Thursday, August 03, 2006

It's the Story, Stupid

Steve Erlanger reports in the New York Times on Israelis' concern that the war with Hizbullah can be spun into a narrative of Israel’s military victory and power. Different Israelis weigh in on what outcomes would make for a good narrative, as if they had all become literary critics. Most believe the narrative needs to be so unquestionably obvious that Arabs will accept and be deterred from future attacks on Israel, but almost nobody believes a basis for that can be achieved. Olmert, nevertheless, adamantly rejects any cease-fire now in the hope further fighting could secure that basis. (A sociologist friend Gordon Fellman suggests Olmert's persistence is due to more than wanting to tell a good story and, incidentally, save his political skin. He is also succumbing to the worst influences of normative masculinity -- the compulsion to win.

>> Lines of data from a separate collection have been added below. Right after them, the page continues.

Relaxed structures: Ag3ZrSe4

The Ag and Zr atoms of Ag3ZrSe4 were arranged in different patterns on the sites that they share. All patterns used one cell of 16 atoms with 8 of these sites, and the atoms and the lattice relaxed.

Ag3ZrSe4 (Fmm2), relaxed in PBEsol:
{"group": "Fmm2", "cell": {"a": 8.34, "b": 8.376, "c": 12.048}, "sites": [["Ag", "4a", 0, 0, 0.0005], ["Ag", "8b", 0.25, 0.25, 0.2502], ["Se", "8c", 0, 0.2458, 0.6229], ["Se", "8d", 0.2461, 0, 0.3766], ["Zr", "4a", 0, 0, 0.5]]}

Ag3ZrSe4 (Amm2), relaxed in PBEsol:
{"group": "Amm2", "cell": {"a": 4.28, "b": 8.189, "c": 11.976}, "sites": [["Ag", "2b", 0.5, 0, 0.5058], ["Ag", "4d", 0, 0.2226, 0.7562], ["Se", "2a", 0, 0, 0.1172], ["Se", "2a", 0, 0, 0.6125], ["Se", "4e", 0.5, 0.2497, 0.3711], ["Zr", "2b", 0.5, 0, 0.9935]]}

Ag3ZrSe4 (Pmm2), relaxed in PBEsol:
{"group": "Pmm2", "cell": {"a": 4.243, "b": 7.832, "c": 6.186}, "sites": [["Ag", "1a", 0, 0, 0.4516], ["Ag", "2h", 0.5, 0.2719, 0.9892], ["Se", "1c", 0.5, 0, 0.2293], ["Se", "1d", 0.5, 0.5, 0.3027], ["Se", "2g", 0, 0.233, 0.7638], ["Zr", "1b", 0, 0.5, 0.5436]]}

Relaxed structures: Ag2SnTe3

In Ag2SnTe3, one Ag atom in 8 (site 1 of 3) was replaced by Zn or Pb. All runs used one cell of 24 atoms, in which the atoms and the lattice relaxed.

Ag2SnTe3 (Fdd2), relaxed in r2SCAN:
{"group": "Fdd2", "cell": {"a": 9.169, "b": 27.522, "c": 12.775}, "sites": [["Ag", "8a", 0, 0, 0.0002], ["Ag", "8a", 0, 0, 0.5116], ["Ag", "16b", 0.0163, 0.3285, 0.0101], ["Sn", "16b", 0.0145, 0.1661, 0.0072], ["Te", "16b", 0.0001, 0.4144, 0.124], ["Te", "16b", 0.0015, 0.4184, 0.6376], ["Te", "16b", 0.0047, 0.2532, 0.6339]]}

Zn substituting for Ag (site 1 of 3) in Ag2SnTe3 (Fdd2), 1 in 8, relaxed in r2SCAN:
24
Lattice="-4.5828 0.0007 -6.4281 4.5828 -0.0007 -6.4281 -4.5807 -13.6778 0" pbc="T T T"
Zn 0 0 -12.836
Te -2.235 -9.09 -11.373
Te -2.346 -4.588 -11.373
Sn -2.451 -11.417 -9.711
Sn -2.129 -2.261 -9.711
Ag -2.29 -6.839 -9.642
Te 0.041 -6.966 -8.162
Te -4.622 -6.712 -8.162
Te -4.644 -11.318 -8.033
Te 0.063 -2.36 -8.033
Ag -4.447 -8.952 -6.573
Ag -0.133 -4.725 -6.573
Ag 0 0 -6.617
Sn -0.101 -9.151 -6.472
Sn -4.48 -4.526 -6.472
Te -6.908 -13.634 -5.034
Te 2.327 -0.044 -5.034
Te -2.32 -9.166 -4.827
Te -2.261 -4.512 -4.827
Ag -2.17 -11.519 -3.365
Ag -2.411 -2.159 -3.365
Ag -2.29 -6.839 -3.343
Te -4.53 -11.548 -1.709
Te -0.05 -2.13 -1.709

Zn substituting for Ag (site 1 of 3) in Ag2SnTe3 (Fdd2), 1 in 8, relaxed in PBEsol:
24
Lattice="-4.5242 -0.0029 -6.3618 4.5242 0.0029 -6.3618 -4.5329 -13.5084 0" pbc="T T T"
Te -2.175 -8.927 -11.251
Te -2.358 -4.581 -11.251
Sn -2.424 -11.274 -9.625
Sn -2.109 -2.235 -9.625
Ag -2.266 -6.754 -9.528
Te 0.031 -6.82 -8.079
Te -4.564 -6.688 -8.079
Te -4.62 -11.187 -7.94
Te 0.087 -2.322 -7.94
Ag -4.41 -8.883 -6.487
Ag -0.123 -4.625 -6.487
Ag 0 0 -6.542
Sn -0.104 -9.03 -6.405
Sn -4.428 -4.479 -6.405
Te -6.818 -13.503 -5.002
Te 2.285 -0.005 -5.002
Te -2.331 -9.032 -4.75
Te -2.202 -4.476 -4.75
Ag -2.156 -11.361 -3.338
Ag -2.266 -6.754 -3.273
Ag -2.377 -2.148 -3.338
Te -4.457 -11.42 -1.725
Te -0.076 -2.088 -1.725
Zn 0 0 -0.007

Pb substituting for Ag (site 1 of 3) in Ag2SnTe3 (Fdd2), 1 in 8, relaxed in r2SCAN:
24
Lattice="-4.5875 -0.0077 -6.4395 4.5875 0.0077 -6.4395 -4.6143 -14.1609 0" pbc="T T T"
Te -2.289 -9.328 -11.382
Te -2.325 -4.833 -11.382
Sn -2.44 -11.664 -9.686
Sn -2.174 -2.497 -9.686
Ag -2.307 -7.08 -9.63
Te -4.655 -7.181 -8.16
Te 0.04 -6.98 -8.16
Te -4.612 -11.761 -7.951
Te -0.002 -2.4 -7.951
Ag 0 0 -6.584
Ag -4.479 -9.38 -6.507
Sn -0.098 -9.194 -6.528
Sn -4.516 -4.967 -6.528
Ag -0.136 -4.781 -6.507
Te -6.803 -14.057 -4.798
Te -2.264 -9.463 -4.836
Te -2.35 -4.698 -4.836
Te 2.189 -0.104 -4.798
Ag -1.935 -11.877 -3.483
Ag -2.68 -2.284 -3.483
Ag -2.307 -7.08 -3.39
Te -4.438 -11.367 -1.929
Te -0.177 -2.794 -1.929
Pb 0 0 -0.241

Pb substituting for Ag (site 1 of 3) in Ag2SnTe3 (Fdd2), 1 in 8, relaxed in PBEsol:
24
Lattice="-4.5244 -0.0057 -6.3752 4.5244 0.0057 -6.3752 -4.5451 -13.9517 0" pbc="T T T"
Te -2.227 -9.16 -11.261
Te -2.318 -4.792 -11.261
Sn -2.412 -11.501 -9.593
Sn -2.133 -2.451 -9.593
Ag -2.273 -6.976 -9.535
Te -4.587 -7.124 -8.103
Te 0.042 -6.828 -8.103
Te -4.579 -11.598 -7.846
Te 0.034 -2.354 -7.846
Sn -0.101 -9.04 -6.46
Sn -4.444 -4.912 -6.46
Ag 0 0 -6.487
Ag -4.433 -9.259 -6.433
Ag -0.112 -4.692 -6.433
Te -6.708 -13.888 -4.768
Te -2.276 -9.32 -4.762
Te -2.269 -4.632 -4.762
Te 2.163 -0.063 -4.768
Ag -1.913 -11.691 -3.434
Ag -2.632 -2.261 -3.434
Ag -2.273 -6.976 -3.344
Te -4.339 -11.19 -1.946
Te -0.206 -2.762 -1.946
Pb 0 0 -0.288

This compulsion may flourish in Israel,as in many other places, in both the individual psyche and the collective ideology. The Jewish scholar Daniel Boyarin has critiqued Zionism for its unreflected incorporation of such vainglorious masculine ideals.)

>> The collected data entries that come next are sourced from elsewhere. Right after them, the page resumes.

Relaxed structures: WSeTe on PtS2

In the stack, the two sheets are strained by up to about 3% to share a cell.

The stack (Pt7S14Se7Te7W7), relaxed in r2SCAN+rVV10:
42
Lattice="9.1901 0 0 4.5951 7.9589 0 0 0 23.6071" pbc="T T F"
S 3.938 0.758 6.971
S 9.847 1.895 6.971
S 6.566 3.032 6.971
S 3.283 4.17 6.971
S 9.19 5.306 6.971
S 5.908 6.443 6.971
S 11.816 7.579 6.971
Pt 0 0 8.246
Pt 5.909 1.137 8.246
Pt 2.625 2.274 8.246
Pt 8.535 3.41 8.248
Pt 5.252 4.548 8.246
Pt 11.159 5.685 8.248
Pt 7.877 6.822 8.247
S 1.968 0.383 9.515
S 7.872 1.515 9.52
S 4.596 2.652 9.523
S 10.502 3.789 9.524
S 7.223 4.929 9.52
S 3.941 6.059 9.515
S 9.848 7.202 9.523
Te 5.562 0.929 13.153
Te 8.848 2.067 13.156
Te 2.935 3.202 13.153
Te 6.215 4.337 13.156
Te 9.499 5.474 13.152
Te 12.78 6.617 13.161
Te 6.876 7.745 13.161
W 0.31 0.171 14.993
W 3.593 1.307 14.991
W 6.875 2.444 14.991
W 10.157 3.581 14.992
W 4.248 4.718 14.992
W 7.53 5.854 14.992
W 10.812 6.992 14.992
Se 5.561 0.929 16.587
Se 8.843 2.065 16.587
Se 2.936 3.202 16.587
Se 6.218 4.339 16.588
Se 9.5 5.476 16.586
Se 12.783 6.613 16.588
Se 6.874 7.75 16.588

Relaxed structures: ScS

In ScS, one S atom in 16 was replaced by C or O. All runs used one cell of 32 atoms, in which the atoms and the lattice relaxed.

ScS (Fm-3m), relaxed in SOGGA (VASP):
{"group": "Fm-3m", "cell": {"a": 5.135}, "sites": [["S", "4b", 0, 0, 0.5], ["Sc", "4a", 0, 0, 0]]}

C substituting for S in ScS (Fm-3m), 1 in 16, relaxed in r2SCAN (our DFT code):
{"group": "Im-3m", "cell": {"a": 10.376}, "sites": [["C", "2a", 0, 0, 0], ["S", "6b", 0, 0, 0.5], ["S", "24h", 0, 0.2494, 0.2494], ["Sc", "8c", 0.25, 0.25, 0.25], ["Sc", "12d", 0, 0.25, 0.5], ["Sc", "12e", 0, 0, 0.2241]]}

C substituting for S in ScS (Fm-3m), 1 in 16, relaxed in PBEsol (our DFT code):
{"group": "Im-3m", "cell": {"a": 10.251}, "sites": [["C", "2a", 0, 0, 0], ["S", "6b", 0, 0, 0.5], ["S", "24h", 0, 0.2493, 0.2493], ["Sc", "8c", 0.25, 0.25, 0.25], ["Sc", "12d", 0, 0.25, 0.5], ["Sc", "12e", 0, 0, 0.2257]]}

C substituting for S in ScS (Fm-3m), 1 in 16, relaxed in SOGGA (VASP):
{"group": "Im-3m", "cell": {"a": 10.225}, "sites": [["C", "2a", 0, 0, 0], ["S", "6b", 0, 0, 0.5], ["S", "24h", 0, 0.2494, 0.2494], ["Sc", "8c", 0.25, 0.25, 0.25], ["Sc", "12d", 0, 0.25, 0.5], ["Sc", "12e", 0, 0, 0.2263]]}

C substituting for S in ScS (Fm-3m), 1 in 16, relaxed in HSE06 (our DFT code):
{"group": "Im-3m", "cell": {"a": 10.333}, "sites": [["C", "2a", 0, 0, 0], ["S", "6b", 0, 0, 0.5], ["S", "24h", 0, 0.2494, 0.2494], ["Sc", "8c", 0.25, 0.25, 0.25], ["Sc", "12d", 0, 0.25, 0.5], ["Sc", "12e", 0, 0, 0.2233]]}

C substituting for S in ScS (Fm-3m), 1 in 16, relaxed in LDA (CP2K):
{"group": "Im-3m", "cell": {"a": 10.142}, "sites": [["C", "2a", 0, 0, 0], ["S", "6b", 0, 0, 0.5], ["S", "24h", 0, 0.2494, 0.2494], ["Sc", "8c", 0.25, 0.25, 0.25], ["Sc", "12d", 0, 0.25, 0.5], ["Sc", "12e", 0, 0, 0.227]]}

O substituting for S in ScS (Fm-3m), 1 in 16, relaxed in r2SCAN (our DFT code):
{"group": "Im-3m", "cell": {"a": 10.343}, "sites": [["O", "2a", 0, 0, 0], ["S", "6b", 0, 0, 0.5], ["S", "24h", 0, 0.2487, 0.2487], ["Sc", "8c", 0.25, 0.25, 0.25], ["Sc", "12d", 0, 0.25, 0.5], ["Sc", "12e", 0, 0, 0.2289]]}

O substituting for S in ScS (Fm-3m), 1 in 16, relaxed in PBEsol (our DFT code):
{"group": "Im-3m", "cell": {"a": 10.223}, "sites": [["O", "2a", 0, 0, 0], ["S", "6b", 0, 0, 0.5], ["S", "24h", 0, 0.2488, 0.2488], ["Sc", "8c", 0.25, 0.25, 0.25], ["Sc", "12d", 0, 0.25, 0.5], ["Sc", "12e", 0, 0, 0.229]]}

O substituting for S in ScS (Fm-3m), 1 in 16, relaxed in SOGGA (VASP):
{"group": "Im-3m", "cell": {"a": 10.198}, "sites": [["O", "2a", 0, 0, 0], ["S", "6b", 0, 0, 0.5], ["S", "24h", 0, 0.2489, 0.2489], ["Sc", "8c", 0.25, 0.25, 0.25], ["Sc", "12d", 0, 0.25, 0.5], ["Sc", "12e", 0, 0, 0.2296]]}

O substituting for S in ScS (Fm-3m), 1 in 16, relaxed in HSE06 (our DFT code):
{"group": "Im-3m", "cell": {"a": 10.299}, "sites": [["O", "2a", 0, 0, 0], ["S", "6b", 0, 0, 0.5], ["S", "24h", 0, 0.2487, 0.2487], ["Sc", "8c", 0.25, 0.25, 0.25], ["Sc", "12d", 0, 0.25, 0.5], ["Sc", "12e", 0, 0, 0.2279]]}

O substituting for S in ScS (Fm-3m), 1 in 16, relaxed in LDA (CP2K):
{"group": "Im-3m", "cell": {"a": 10.116}, "sites": [["O", "2a", 0, 0, 0], ["S", "6b", 0, 0, 0.5], ["S", "24h", 0, 0.2489, 0.2489], ["Sc", "8c", 0.25, 0.25, 0.25], ["Sc", "12d", 0, 0.25, 0.5], ["Sc", "12e", 0, 0, 0.2297]]}

Relaxed crystal structures

LiTaTeO6 (R3), relaxed in HSE06:
{"group": "R3", "cell": {"a": 5.13, "c": 13.395}, "sites": [["Li", "3a", 0, 0, 0], ["Ta", "3a", 0, 0, 0.2788], ["Te", "3a", 0, 0, 0.7796], ["O", "9b", 0.0136, 0.412, 0.5345], ["O", "9b", 0.0497, 0.7096, 0.3679]]}

Relaxed structures from a DFT study of a free-standing (110) film of 13 cation layers cut from anatase (I41/amd) TiO2; bare

They can include metastable forms, forms that only their symmetry keeps from distorting, and reference structures, such as a clean host or a free molecule. Many lattices were held, and may come from another functional. Learned potentials proposed many of the starting structures, and made any amorphous part.

A film (26 O and 13 Ti atoms), relaxed in r2SCAN+rVV10:
39
Lattice="5.3382 0 0 2.6691 4.7649 0 0 0 30.5" pbc="T T F"
O 2.921 1.783 7.002
O 5.362 3.03 7.281
Ti 2.588 0.05 7.59
Ti 3.956 2.422 8.369
O 3.679 4.477 8.39
O 3.758 0.437 8.877
O 5.341 2.004 9.874
O 2.641 2.839 9.853
Ti 5.291 0.034 10.026
O 1.393 0.386 11.169
Ti 6.667 2.384 11.173
O 6.739 4.35 11.371
O 2.652 1.95 12.568
O 5.308 2.761 12.567
Ti 5.314 4.75 12.622
Ti 3.977 2.371 13.897
O 3.932 4.362 13.865
O 3.929 0.388 13.976
O 5.314 1.98 15.25
O 2.645 2.792 15.25
Ti 7.983 4.758 15.25
O 1.361 0.388 16.524
Ti 6.651 2.372 16.604
O 6.696 4.362 16.636
O 2.637 1.951 17.932
O 5.32 2.762 17.933
Ti 5.314 4.75 17.879
O 3.89 4.35 19.129
O 3.896 0.386 19.332
Ti 3.96 2.385 19.327
Ti 5.336 0.035 20.474
O 5.287 2.005 20.625
O 2.649 2.839 20.647
O 1.531 0.438 21.624
Ti 6.672 2.423 22.131
O 6.948 4.478 22.109
Ti 2.701 0.051 22.91
O 5.266 3.03 23.219
O 2.368 1.784 23.498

The dean of Washington pundits, Washington Post columnist David Broder questions the assumption that an inarguable win for Israel in Lebanon or for the US in Iraq is needed to create deterrence. As counter examples, he cites the US draw in Korea, in the 1950s, and the loss in Vietnam in the 1970s. North Korea in the last half century has not attacked South Korea. Vietnam has been self-contained over the past decades. True Broder overlooks Vietnam's short war with China which might have encouraged its subsequent self-containment. But his approach does suggest a wider variety of stories for how peace or stability can be reached than the Israelis imagine.

The simplistic narratives that Israel political and military elites continue to tell about their conflicts with the Palestinians and other Arabs, like the stories Arabs tell about Israel, do contribute to the conflict. Despite the efforts of Israel’s new historians to demythologize the past and Israel having some world class novelists (all doves, by the way), the political leaders espouse terribly one dimensional views of their enemies’ motivations and goals. (Rabin and Shimon Peres were major exceptions to this generalization.) The current view is that the enemy is motivated by a fanatical, religiously inspired transcendental hatred of Israel that can only be satisfied by the destruction of Israel. Only the knout can curb it. (Several decades ago the motivation was a fanatical, pan-Arab inspired, transcendental hatred.) However U. of Chicago Professor Robert Pape in today's New York Times tells a more interesting story about the Lebanese "terrorists" that gathered around Hizbullah in the 1990s. Many of them were not religious, some were not even Muslim, but they shared a burning desire to free their homeland of a foreign occupier. Hizbullah gave them the needed organizational framework.